Active chlorine electrosynthesis from dilute chloride solutions in a flow cell equipped with a Ti|Ti-Ru-Ir-oxides anode

Abstract

This investigation reports the electrosynthesis of active chlorine from diluted chloride solutions using an undivided filter-press lab scale electrolyzer equipped with Ti|Ti-Ru-Ir-oxides anode and stainless-steel cathode. The interest in studying dilute chloride solutions to yield active chlorine (mixture of Cl2, HClO and ClO−) is because such chloride amounts are typically found in wastewater samples. The influence of the initial chloride concentration (20 ≤ CCl− ≤ 50 mM), anodic applied potential (1.5 ≤ E ≤ 1.8 V vs. SHE), and mean linear flow velocity (2.5 ≤ u ≤ 12.5 cm s−1) on the active chlorine accumulation was systematically examined. The initial electrolyte also contains 50 mM Na2SO4 at pH 3; such pH favors the formation of HClO (with the highest oxidizing power). The best electrolysis regarding the active chlorine accumulation (202 mg L−1) gave 34.4 % current efficiency, and 0.009 kWh (g active chlorine)−1 in 50 mM Cl− solution using E = 1.6 V vs. SHE, and u = 10 cm s−1. The modest current efficiency is due to the concurrent active chlorine formation with the oxygen evolution reaction (OER) at the Ti|Ti-Ru-Ir-oxides anode.

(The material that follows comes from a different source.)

Y2MnAsO8 (I-4m2), (100) surface, 7.1 Å film; HSE06; CBM depth below vacuum 4.50 eV
InSnI3 (C2/m), (001) surface, 11.6 Å film; LDA; CBM depth below vacuum 4.05 eV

The pH increases from 3 to 7.6 over the electrolysis (t = 240 min) due to the hydrogen evolution reaction (HER) occurring at the cathode; at these pHs, a mix of HClO and ClO− species are produced. The well-engineered electrolyzer used herein to form active chlorine species envisages its future use in electrochemical advanced oxidation processes to incinerate persistent organic pollutants.